Page MenuHomeSoftware Heritage

Migrate to confluent-kafka instead of kafka-python
ClosedPublic

Authored by olasd on Wed, Sep 11, 2:58 PM.

Details

Summary

While kafka-python is a useful library, confluent-kafka is based on rdkafka
which is the upstream-supported kafka client library, and supports more
features (e.g. proper authentication modes) which we should be using when
opening our kafka brokers to the internet.

Test Plan

tox runs

Diff Detail

Repository
rDJNL Journal infrastructure
Lint
Automatic diff as part of commit; lint not applicable.
Unit
Automatic diff as part of commit; unit tests not applicable.

Event Timeline

olasd created this revision.Wed, Sep 11, 2:58 PM
vlorentz requested changes to this revision.Wed, Sep 11, 3:29 PM
vlorentz added a subscriber: vlorentz.
vlorentz added inline comments.
swh/journal/cli.py
106–107 ↗(On Diff #6678)

If the point is to have a log before the first call to process, you could just move the other logging statement here.

swh/journal/client.py
76–99

Nitpick:

consumer_settings = {
    **consumer_settings,
    'bootstrap.servers': ','.join(brokers)
    ...
}

(for consistency with other places in the code base)

120–121

Could be an attribute of the object.

137–140

Are you sure about the error handling? I can't find doc on what a non-fatal error is, so I have no idea if it's correct...

A log message may be nice.

swh/journal/direct_writer.py
73–94

swh-storage uses write_addition for content, snapshot, origin_visit, and origin. They need to be flushed too.

A boolean flag to write_addition defaulting to flushing would do it.

swh/journal/tests/conftest.py
229–230

This comment should be moved a few lines below

swh/journal/tests/test_direct_writer.py
26–49

Why not a JournalClient with max_messages=expected_messages?

swh/journal/tests/test_replay.py
61–63

missing producer.flush()

140

Isn't this simplification working only as a side-effect of the current implementation?

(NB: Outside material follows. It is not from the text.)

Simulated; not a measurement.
{"material": "amorphous Al₇₃Mg₂₇ oxide", "nominal_atomic_percent": {"Al": 30.87, "Mg": 11.42, "O": 57.72}, "how_its_cells_were_made": "The learned potential PET-MAD-S 1.6 cooled 6 melts of about 97 atoms (starting temperature 3000 to 3600 K) at 65 to 80 K/ps, with its pressure corrected to DFT's, to 45% of their starting temperature, and then to 300 K in a few ps. VASP, in r²SCAN+rVV10 without spin, then relaxed each glass's atoms and volume at 0 K. Springs kept the hot anions from pairing. So fast a quench leaves more disorder than a real glass has, and the composition may really crystallise or unmix.", "cells": 6, "density": {"method": "The volume that VASP's r²SCAN+rVV10 gave after the learned potential's quench.", "known_error": "It was 4% from the measured density (root mean square) in 45 oxide glasses and dense films.", "g_per_cm3": 3.0}, "thermal_conductivity": {"method": "Calculated by the harmonic theory of Allen and Feldman, in r²SCAN+rVV10 without spin, by our plane-wave PAW DFT code. That relaxed each cell's atoms again at its volume, to 0.003 eV/Å, and found its force constants by perturbation theory, at 500 eV and Γ. They were interpolated to 4×4×4 wavevectors, with the long-ranged forces of the Born charges. A mode's diffusivity sums its couplings to the others by the heat flux, and we gave that sum's delta function a Gaussian's standard deviation of 1.5 meV, which is four spacings of the lower half of the modes. The modes have Bose–Einstein statistics, and the structure is frozen at every temperature. Anharmonicity, the long free paths of sound waves, any electrons' heat and a film's interfaces are left out.", "known_error": "It usually reads low, and it failed its check on films. For about 55 bulk oxide glasses at room temperature, it gave a median 0.8 of the measured value, and 0.65 to 1.1 for eight in ten. About a quarter of those were measured as diffusivities, which we multiplied by our own heat capacities. For 19 oxide and nitride films the median was 0.8 too, but that range was 0.5 to 1.6, and it predicted the changes between one laboratory's films no better than assuming none. In–Zn and In–Ga–Zn oxides read 0.45 to 0.75, and no oxide of Hf or Zr could be checked. Other temperatures are nearly unchecked, and the cold values can be much lower still, as Si₃N₄'s was at 100 K.", "numerical_tests": "In tests on three to fourteen oxide cells each, other k-points, a higher cutoff or HSE06 moved the value at 300 K by under 2%. Twice the atoms moved Al₂O₃'s by 2%, and SiO₂'s by −1 ± 8%. VASP's force constants, with our own sum, agreed within 3% in two cells.", "at_300_k_w_per_m_k": 1.47, "its_standard_error_over_the_cells": 0.03, "by_cell_at_300_k_w_per_m_k": {"1": 1.43, "2": 1.39, "3": 1.48, "4": 1.53, "5": 1.41, "6": 1.6}, "thermal_diffusivity_at_300_k_mm2_per_s": 0.604, "by_temperature_w_per_m_k": {"100 K": 0.591, "150 K": 0.924, "200 K": 1.17, "250 K": 1.35, "300 K": 1.47, "400 K": 1.63, "500 K": 1.73, "600 K": 1.78}}, "minimum_thermal_conductivity": {"method": "Cahill and Pohl's formula, for comparison, with the speeds of sound from Voigt's averages of VASP's r²SCAN+rVV10 elastic constants. For those a learned potential proposed how the ions follow a strain.", "known_error": "For about 75 oxides and nitrides, the value at 300 K was a median 1.0 times the measured one, and 0.7 to 1.6 for eight in ten. Such cells' Young's moduli average about a fifth under the measured ones, so the speeds are probably a tenth low.", "longitudinal_and_transverse_speeds_km_per_s": [7.76, 4.25], "at_300_k_w_per_m_k": 1.4, "at_high_temperature_w_per_m_k": 1.8}, "thermodynamics": {"method": "Our harmonic sums over the same r²SCAN+rVV10 modes of our DFT code, at constant volume.", "known_error": "They weren't checked against measurements. They leave out anharmonicity, expansion, the glass transition and the configurational entropy.", "heat_capacity_j_per_g_k": {"100 K": 0.244, "150 K": 0.425, "200 K": 0.583, "250 K": 0.711, "300 K": 0.811, "400 K": 0.949, "500 K": 1.03, "600 K": 1.08}, "vibrational_entropy_at_300_k_j_per_k_and_mole_of_atoms": 14.0, "zero_point_energy_mev_per_atom": 87.3}, "vibrations": {"method": "Our sums over the same harmonic r²SCAN+rVV10 modes and Allen–Feldman diffusivities of our DFT code, with the cells pooled. A participation ratio is 1 where all atoms share a mode's energy equally.", "known_error": "They weren't checked against measurements. In four cells of various glasses, VASP's wavenumbers agreed within about 5 cm⁻¹ (root mean square). So small a cell describes the lowest band poorly, and overstates a localised mode's participation ratio.", "columns": ["per cent of the modes", "their mean diffusivity in mm²/s", "per cent of the conductivity at 300 K", "their mean participation ratio at Γ", "per cent of the infrared intensity at Γ, by the Born charges of every cell"], "by_wavenumber_per_cm": {"0 to 100": [2.6, 1.352, 8.5, 0.32, 0.6], "100 to 200": [11.8, 0.795, 22.4, 0.49, 2.7], "200 to 300": [15.6, 0.719, 24.9, 0.49, 5.3], "300 to 400": [14.8, 0.646, 19.1, 0.51, 9.3], "400 to 500": [12.5, 0.532, 11.6, 0.49, 12.4], "500 to 600": [10.9, 0.375, 6.0, 0.41, 15.0], "600 to 700": [10.7, 0.275, 3.5, 0.33, 17.7], "700 to 800": [9.7, 0.241, 2.2, 0.27, 19.6], "800 to 900": [7.8, 0.25, 1.4, 0.21, 11.7], "900 to 1000": [3.3, 0.223, 0.4, 0.1, 4.9], "1000 to 1100": [0.5, 0.129, 0.0, 0.04, 0.7]}}, "dielectric_response": {"method": "Perturbation theory in r²SCAN+rVV10 by our DFT code, on a shifted 2×2×2 mesh, with the ions' part from the harmonic modes at Γ. One soft mode can dominate that part in a cell, so these are medians over every cell.", "known_error": "These weren't themselves checked against measurements. In 356 oxide cells both constants were a median 2% above those of a method in VASP, whose static constant erred by about 25% against measured oxides. That one was 1.6 to 1.8 times too high for five of nine films with much La or Zr, and only 0.4 to 0.6 of the four highest measured constants, those of Nb₂O₅, SrTa₂O₆, LaLuO₃ and a bismuth borate.", "electronic_dielectric_constant": 2.75, "static_dielectric_constant": 8.12, "mean_born_charges_e": {"Al": 2.64, "Mg": 2.01, "O": -1.81}}, "run_times": ["r²SCAN+rVV10 relaxation, perturbation theory with a field and Allen–Feldman sums in our DFT code, 6 runs (97 to 99 atoms): 305 to 445 s each on 16 vCPUs (AMD EPYC)."]}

This revision now requires changes to proceed.Wed, Sep 11, 3:29 PM
olasd updated this revision to Diff 6681.Wed, Sep 11, 4:42 PM
olasd marked 5 inline comments as done.

Apply comments from @vlorentz

swh/journal/cli.py
106–107 ↗(On Diff #6678)

The point was to get a log message on every loop because process was blocking because I wrote buggy code. These logging statements are useless now.

swh/journal/client.py
76–99

*bleh*

120–121

Are we ever going to need to override that?

137–140

Pretty sure, yes.

I've added a log message for non-fatal errors.

swh/journal/direct_writer.py
73–94

You're right. They also needed to do that in the previous implementation (which flushed only when the library felt like it), so there's no real degradation of guarantees here.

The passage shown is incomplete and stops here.